Return every line below exactly, without dropping any.
-- Supplied data follows --
DFT results

Within r²SCAN, Mn4Al5Bi in P4/nmm is found to have a net magnetization of 0.00 μ_B/atom.
Within r²SCAN, Sr₆ScAl(BO₃)₆ in R-3 is found to have a bulk elastic modulus of 99 GPa.
Nd₂MgGeO₆ in P2₁/c was studied in HSE06, where its ε_∞ equals 3.99, its minimum optical phonon frequency at q = 0 equals 95 1/cm and its highest phonon frequency at Γ with the non-analytical term correction equals 712 1/cm.
Within r²SCAN, Rb₂WO₄ in I4/mmm is found to have a cell volume per atom of 16.0 Å³/atom. When Rb2WO4 (C2/m) is measured, the volume is 20.38 Å³/atom (diffraction).
Within r²SCAN, Zr3TiN4 in R-3m is found to have a mass density of 6.86 g/cc, a formation energy ΔE_cp relative to the most competing phases of 48 meV/atom, a cohesive energy of 7.02 eV per atom and a DOS(E_F) of 0.34 per eV per atom.
Ti10Mo6N15 in Im-3m was studied in r²SCAN, where its net magnetization equals 0.00 μ_B/atom.
TbFeSi₂ in P2₁/m was studied in r²SCAN, where its cell volume per atom equals 16.3 Å³/atom.
Within r²SCAN, PrScS₃ in Pnma is found to have an E_f of -2.32 eV per atom.
Within r²SCAN, MoRhB₄ in Pmma is found to have a cell volume per atom of 9.2 Å³/atom.
Within r²SCAN+rVV10, ordered Cs₀.₅Li₀.₅Sn in R-3m is found to have a cell volume per atom of 34.6 Å³/atom.
Within r²SCAN, the (010) surface of MgCdTa4O12 in Cmmm is found to have a specific surface energy of 0.90 J/m2.
Cs₄KAu₄Br in P4/mmm was studied in r²SCAN+rVV10, where its net magnetization equals 0.00 μ_B/atom.
Within HSE06, KGaAl₄O₂N₄ in I-4m2 is found to have a computed band gap E_g of 4.89 eV.
Within r²SCAN+rVV10, Sr4SiP4 in P-43n is found to have a cell volume per atom of 26.5 Å³/atom.
The (112) surface of ZrAs2 in I4/mcm was studied in r²SCAN, where its WF equals 4.50 eV.
Within HSEsol, Tl₂Mg₇Zn₁₅Te₂₄ in P1 is found to have an E_f of -0.63 eV per atom.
-- Supplied data concluded --
• **Exercise answer**
DFT results

Within r²SCAN, Mn4Al5Bi in P4/nmm is found to have a net magnetization of 0.00 μ_B/atom.
Within r²SCAN, Sr₆ScAl(BO₃)₆ in R-3 is found to have a bulk elastic modulus of 99 GPa.
Nd₂MgGeO₆ in P2₁/c was studied in HSE06, where its ε_∞ equals 3.99, its minimum optical phonon frequency at q = 0 equals 95 1/cm and its highest phonon frequency at Γ with the non-analytical term correction equals 712 1/cm.
Within r²SCAN, Rb₂WO₄ in I4/mmm is found to have a cell volume per atom of 16.0 Å³/atom. When Rb2WO4 (C2/m) is measured, the volume is 20.38 Å³/atom (diffraction).
Within r²SCAN, Zr3TiN4 in R-3m is found to have a mass density of 6.86 g/cc, a formation energy ΔE_cp relative to the most competing phases of 48 meV/atom, a cohesive energy of 7.02 eV per atom and a DOS(E_F) of 0.34 per eV per atom.
Ti10Mo6N15 in Im-3m was studied in r²SCAN, where its net magnetization equals 0.00 μ_B/atom.
TbFeSi₂ in P2₁/m was studied in r²SCAN, where its cell volume per atom equals 16.3 Å³/atom.
Within r²SCAN, PrScS₃ in Pnma is found to have an E_f of -2.32 eV per atom.
Within r²SCAN, MoRhB₄ in Pmma is found to have a cell volume per atom of 9.2 Å³/atom.
Within r²SCAN+rVV10, ordered Cs₀.₅Li₀.₅Sn in R-3m is found to have a cell volume per atom of 34.6 Å³/atom.
Within r²SCAN, the (010) surface of MgCdTa4O12 in Cmmm is found to have a specific surface energy of 0.90 J/m2.
Cs₄KAu₄Br in P4/mmm was studied in r²SCAN+rVV10, where its net magnetization equals 0.00 μ_B/atom.
Within HSE06, KGaAl₄O₂N₄ in I-4m2 is found to have a computed band gap E_g of 4.89 eV.
Within r²SCAN+rVV10, Sr4SiP4 in P-43n is found to have a cell volume per atom of 26.5 Å³/atom.
The (112) surface of ZrAs2 in I4/mcm was studied in r²SCAN, where its WF equals 4.50 eV.
Within HSEsol, Tl₂Mg₇Zn₁₅Te₂₄ in P1 is found to have an E_f of -0.63 eV per atom.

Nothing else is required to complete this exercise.